2024 AIChE Annual Meeting

(4fd) Accelerating the Design Cycle of Materials for Energy Applications: Harnessing Data to Bridge the Gap between Prototypes and Synthesis

Author

Fajardo-Rojas, J. - Presenter, Colorado School of Mines
As global energy demand increases and environmental concerns become more urgent, conventional energy resources are proving insufficient to meet both challenges. According to the Department of Energy (DOE), the goals for the energy grid in the U.S. include reducing emissions by 50-52% by 2030, achieving 100% carbon-pollution-free energy by 2035, and reaching net-zero emissions by 2050. Currently, the renewable energy consumed in the US only accounts for 13% of the total energy consumption, making this a “make it or break it” moment in time in terms of developing emission-free energy technologies.

Materials play a pivotal role in achieving energy and sustainability goals. From enabling non-thermal chemical separations (accounting for a potential reduction of 15% in the energy consumption in the US) to storing, transporting and delivering energy vectors as hydrogen (central in the DOE clean energy roadmap), among others. Therefore, the discovery of new materials to enable the deployment of technologies that help to achieve these energy and sustainability goals is a paramount challenge. Traditionally, new materials have been discovered through trial-and-error synthesis of potential structures. However, to synthesize high-performing materials tailored for specific applications, we must navigate a vast design space where the traditional approach becomes impractical. Computational materials discovery offers a promising alternative to explore this complex design space by allowing researchers to generate computer prototype materials and use molecular simulations to evaluate their performance. This approach enables efficient screenings of an enormous number of promising candidates at a fraction of the time and cost required by trial-and-error methods, this approach is known as high-throughput screening (HTPS). However, there is a bottleneck between the generation of prototype materials for specific energy applications and the synthesis of the best candidate.

Harnessing data offers solutions that can help to bridge the gap between the proposition of prototypes and the synthesis of a functional material. Evaluating materials, at the required level of detail, to assess their synthesizability-likelihood using traditional molecular simulation methods is prohibitively expensive, especially in high-throughput scenarios. Every day, vast amounts of experimental and computational data on materials are generated, covering structural descriptions, synthesis protocols, and performance properties. By no means this data is enough; However, if we combine this information, with the generation of databases of prototype materials, virtual hierarchical high-throughput screenings on application-relevant and computationally “cheap” properties, machine learning strategies to predict more complex and computationally expensive properties from existing data, it is possible to create a workflow that allow us not only to identify synthesizable materials, but also to propose “design rules” from structure-properties relationships.
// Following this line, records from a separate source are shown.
Si 4.343 11.484 3.602
Si 2.947 2.984 3.673
Si 10.279 5.447 3.832
Si 1.775 6.665 3.777
Si 9.134 9.154 3.813
Si 0.612 10.209 3.839
Si 11.637 1.797 3.872
Si 6.145 6.129 4.857
Si 3.675 1.149 4.972
Si 7.304 2.456 4.976
Si 4.961 9.69 4.971
Si 2.399 4.81 5.07
Si 9.687 7.3 5.132
Si 8.496 11 5.054
Si 0.041 12.097 5.134
Si 10.976 3.639 5.161
Si 1.206 8.433 5.204
Si 5.486 1.818 6.346
Si 4.309 5.476 6.297
Si 1.895 0.549 6.418
Si 9.108 3.017 6.421
Si 7.849 6.681 6.415
Si 3.125 9.083 6.388
Si 6.696 10.346 6.405
Si 10.342 11.544 6.434
Si 0.62 4.248 6.5
Si 11.53 7.865 6.507
Si 6.09 0 7.739
Si 4.892 3.652 7.711
Si 3.686 7.26 7.74
Si 9.741 1.196 7.783
Si 1.253 2.379 7.782
Si 8.495 4.851 7.771
Si 7.278 8.518 7.77
Si 10.934 9.723 7.807
Si 2.493 10.905 7.769
Si 12.167 6.057 7.857
Si 7.917 0.571 9.116
Si 11.589 1.77 9.135
Si 3.075 3.03 9.115
Si 6.689 4.231 9.135
Si 1.855 6.698 9.14
Si 5.465 7.905 9.136
Si 9.101 9.109 9.137
Si 0.631 10.322 9.121
Si 4.291 11.563 9.127
Si 10.318 5.443 9.164
Si 3.67 1.196 10.497
Si 7.287 2.373 10.476
Si 10.947 3.589 10.48
Si 2.455 4.858 10.471
Si 6.101 6.086 10.48
Si 9.727 7.303 10.496
Si 1.232 8.523 10.514
Si 4.87 9.746 10.495
Si 8.522 10.936 10.501
Si 12.2 12.121 10.52
Si 9.117 2.946 11.823
Si 0.607 4.242 11.798
Si 4.282 5.47 11.829
Si 1.862 0.559 11.883
Si 5.483 1.78 11.877
Si 7.912 6.718 11.856
Si 11.547 7.927 11.857
Si 3.047 9.177 11.875
Si 6.693 10.357 11.851
Si 10.364 11.491 11.877
Si 1.25 2.432 13.149
Si 8.502 4.814 13.098
Si 12.126 6.061 13.138
Si 3.691 7.325 13.148
Si 9.711 1.122 13.218
Si 4.906 3.646 13.187
Si 7.351 8.587 13.225
Si 10.981 9.709 13.328
Si 6.03 12.115 13.272
Si 2.432 10.937 13.357
Si 1.804 6.729 14.386
Si 11.597 1.785 14.457
Si 3.082 3.029 14.511
Si 6.743 4.26 14.534
Si 10.272 5.417 14.471
Si 5.519 7.948 14.518
Si 7.867 0.507 14.604
Si 9.136 9.152 14.708
Si 0.599 10.337 14.771
Si 4.266 11.493 14.762
Si 2.54 4.972 15.701
Si 10.97 3.59 15.786
Si 6.352 6.192 15.825
Si 7.397 2.438 15.854
Si 9.402 7.101 15.878
Si 12.145 0.134 16.023
Si 3.664 1.275 15.974
Si 1.161 8.34 15.977
Si 4.86 9.559 16.122
Si 8.484 10.971 16.158
O 7.868 6.642 16.444
Si 0.607 4.475 16.96
Si 4.221 6.02 17.04
Si 11.488 7.281 17.133
Si 10.092 0.262 17.25
Si 5.567 1.984 17.204
Si 9.347 2.592 17.189
Si 3.212 8.215 17.297
Si 1.787 0.899 17.35
Si 6.75 9.942 17.547
O 12.121 5.847 17.611
O 5.311 3.317 18.105
O 6.054 0.838 18.24
H 2.151 11.933 18.228
Si 1.45 2.987 18.521
O 11.337 8.093 18.526
O 9.128 3.361 18.648
Si 4.259 4.39 18.713
O 3.003 8.532 18.901
O 2.881 3.593 19.047
Si 6.02 11.599 19.012
O 9.87 10.15 19.196
Si 7.285 8.373 19.349
O 8.837 7.817 19.419
Si 10.457 11.644 19.408
O 6.25 7.109 19.492
Si 10.236 8.631 19.556
O 4.512 11.384 19.581
O 0.46 2.911 19.804
O 12.03 11.665 19.854
O 4.858 4.936 20.114
Si 8.888 3.205 20.247
O 7.038 11.691 20.276
O 7.869 1.982 20.508
Si 2.946 8.345 20.511
H 7.074 9.186 20.569
O 9.622 0.072 20.662
Si 5.375 6.365 20.658
O 2.3 0.037 20.753
Si 3.637 11.301 20.934
Si 8.093 0.47 21.036
O 10.295 2.881 20.971
O 8.232 4.505 20.964
O 4.077 7.282 21.005
O 1.448 7.925 20.955
O 10.968 8.642 20.987
Si 11.879 2.735 21.213
O 3.257 9.761 21.212
Si 0.734 12.09 21.159
Si 12.2 7.897 21.73
O 0.14 1.284 21.778
O 11.735 6.354 21.806
O 6.313 6.009 21.939
O 4.525 11.815 22.172
O 0.12 3.828 22.311
Si 7.349 4.805 22.304
O 0.676 10.945 22.272
H 7.91 0.357 22.484
O 6.598 3.437 22.771
Si 12.031 5.273 22.958
O 0.111 8.615 23.191
Si 12.231 10.199 23.547
O 8.281 5.25 23.559
Si 4.588 0.048 23.727
O 1.187 5.771 23.708
O 4.96 1.612 23.774
O 10.727 10.766 23.759
O 10.845 5.305 24.042
Si 6.127 2.66 24.115
O 3.143 11.936 24.397
O 5.716 11.388 24.509
Si 9.439 4.796 24.605
O 9.55 3.18 24.702
O 8.223 10.678 24.718
O 7.341 1.844 24.83
O 6.379 8.893 24.94
O 0.969 10.499 24.856
O 3.289 5.243 25
O 5.677 6.375 24.975
Si 9.745 11.11 24.998
O 5.531 3.764 25.126
O 9.693 0.55 25.224
Si 1.699 5.395 25.178
Si 6.739 10.429 25.281
Si 8.85 1.92 25.429
Si 4.79 5.133 25.511
Si 2.396 10.983 25.461
O 1.048 3.955 25.582
O 3.325 9.705 25.819
Si 6.105 7.635 25.895
O 9.188 5.446 26.069
O 1.307 6.599 26.195
O 10.316 10.172 26.186
O 2.917 2.447 26.709
O 0.47 1.542 26.795
Si 1.373 2.911 26.787
O 7.43 7.288 26.76
O 4.905 7.962 26.927
O 6.651 10.643 26.9
O 2.165 11.739 26.868
O 8.79 2.246 27.009
O 4.746 5.233 27.126
Si 3.746 9.031 27.241
H 3.626 2.776 27.272
Si 8.313 6.041 27.292
O 12.034 8.496 27.476
Si 11.136 9.868 27.538
Si 1.118 7.434 27.575
Si 0.917 0.218 27.653
O 7.31 4.873 27.822
O 12.013 11.202 27.819
O 2.45 8.314 27.89
O 5.414 0.414 28.122
O 5.415 3.015 28.121
O 1.003 3.719 28.123
Si 5.766 4.598 28.192
O 4.397 10.138 28.241
Si 5.785 11 28.251
O 9.298 0.156 28.484
Si 8.87 1.719 28.519
O 9.246 6.555 28.518
O 0.957 6.299 28.74
O 10.007 9.781 28.721
Si 5.831 1.715 29.002
O 1.265 0.719 29.159
O 7.431 1.794 29.248
Si 1.29 4.784 29.284
O 9.846 2.66 29.399
Si 9.364 11.069 29.548
O 5.45 5.22 29.643
O 2.878 4.623 29.674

Interested in the potential of metal-organic frameworks (MOFs) to impact energy consumption, I studied their synthesizability likelihood using the estimation of vacuum free energy, and solvation free energies as surrogate synthesizability criteria. To this end, I built a virtual pipeline that enables the high-throughput estimation of solvation free energy for MOFs with four solvents (N-N dimethylformamide, water, methanol and hexane). I studied the impact of functionalization on their synthesizability likelihood and the role of solvent and functionalization on the polymorph selection. Moreover, and motivated by the implementation of machine learning strategies to efficiently and inexpensively predict application-relevant properties in MOFs, I developed and tested physics-informed two-dimensional histograms as MOF representations for adsorption prediction. Using this approach, I evaluated the efficiency of this representation on multiple machine learning strategies to predict the adsorption of multiple molecules. This effort is a fundamental part of the development of a universal adsorption machine learning model that potentially will speed-up the development of structure-properties relationships for the rational design of molecule specific adsorbents.


Research Interests

My research vision is to use a combination of theory, molecular simulation, and machine learning to accelerate the discovery of tailored-made materials for energy applications. In the near future, I want to include autonomous experimentation as part of this materials discovery framework.
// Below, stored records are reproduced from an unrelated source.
Relaxed structures from a DFT study of Ge on Li's site in LiTaO3 (R3c)

They can include metastable forms and reference structures, such as a clean host or a free molecule. Learned potentials proposed many of the starting structures, and made any amorphous part.

A periodic cell (GeLi37O114Ta38, charge +2, atomic moments summing to 0.8 μB), relaxed in r2SCAN:
190
Lattice="7.706 10.3812 4.6005 12.8434 -1.483 -4.6005 -5.1374 11.8642 -4.6005" pbc="T T T"
Ge 7.703 10.383 -9.077
O 8.314 9.001 -7.664
O 6.211 10.545 -7.668
O 8.597 11.596 -7.667
Li 5.137 8.897 -6.919
Li 10.269 8.896 -6.925
Li 7.708 13.344 -6.92
Ta 10.295 5.932 -6.18
Ta 2.562 10.361 -6.18
Ta 10.264 14.844 -6.18
Ta 7.708 10.38 -6.12
O 9.623 7.479 -5.259
O 6.715 9.04 -5.26
O 4.236 10.174 -5.259
O 9.364 10.192 -5.26
O 7.043 11.911 -5.261
O 9.264 13.49 -5.258
O 12.202 3.02 -5.237
O 9.275 4.616 -5.229
O 6.786 5.721 -5.237
O 11.928 5.731 -5.227
O 4.496 7.463 -5.238
O 1.57 9.05 -5.226
O 11.842 9.058 -5.234
O -0.915 10.17 -5.236
O 1.932 11.906 -5.231
O 12.204 11.914 -5.238
O 4.132 13.508 -5.236
O 6.785 14.622 -5.237
O 11.916 14.621 -5.231
O 9.624 16.362 -5.228
O 11.836 17.953 -5.235
Li 10.282 2.991 -4.586
Li 2.568 7.407 -4.577
Li 7.71 7.4 -4.572
Li 12.851 7.415 -4.576
Li 0.021 11.844 -4.586
Li 5.126 11.866 -4.572
Li 10.286 11.871 -4.571
Li 7.702 16.316 -4.577
Li 12.82 16.303 -4.586
Ta 10.184 0.074 -3.925
Ta 12.847 4.447 -3.881
Ta 7.719 4.45 -3.897
Ta -0.003 8.893 -3.881
Ta 5.118 8.893 -3.886
Ta 10.287 8.881 -3.886
Ta 2.564 13.333 -3.897
Ta -2.458 13.386 -3.924
Ta 7.712 13.364 -3.886
Ta 12.834 13.356 -3.897
Ta 15.392 17.681 -3.923
Ta 10.273 17.798 -3.881
O 8.618 -0.193 -2.926
O 5.78 1.534 -2.942
O 10.923 1.53 -2.939
O 3.568 3.126 -2.935
O 8.711 3.12 -2.938
O 13.854 3.116 -2.94
O 6.056 4.245 -2.937
O 11.196 4.237 -2.935
O 3.213 5.984 -2.94
O 8.35 5.978 -2.937
O 13.489 5.977 -2.931
O 1.001 7.575 -2.929
O 6.142 7.583 -2.942
O 11.277 7.568 -2.936
O -1.66 8.689 -2.942
O 3.484 8.695 -2.938
O 8.628 8.69 -2.948
O 13.761 8.689 -2.939
O 0.641 10.431 -2.935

To this end I’ve developed knowledge in areas such as:

  • Structure-Properties relationships in materials
  • High-throughput molecular simulation
  • Machine learning strategies
  • Porous Materials / Surface Science

And in the near future, I am interested in developing expertise in:

  • Generative models for prototype materials database creation
  • Large Language Models for synthesis protocol prediction
  • Machine learning potentials for fast calculation of complex properties in materials.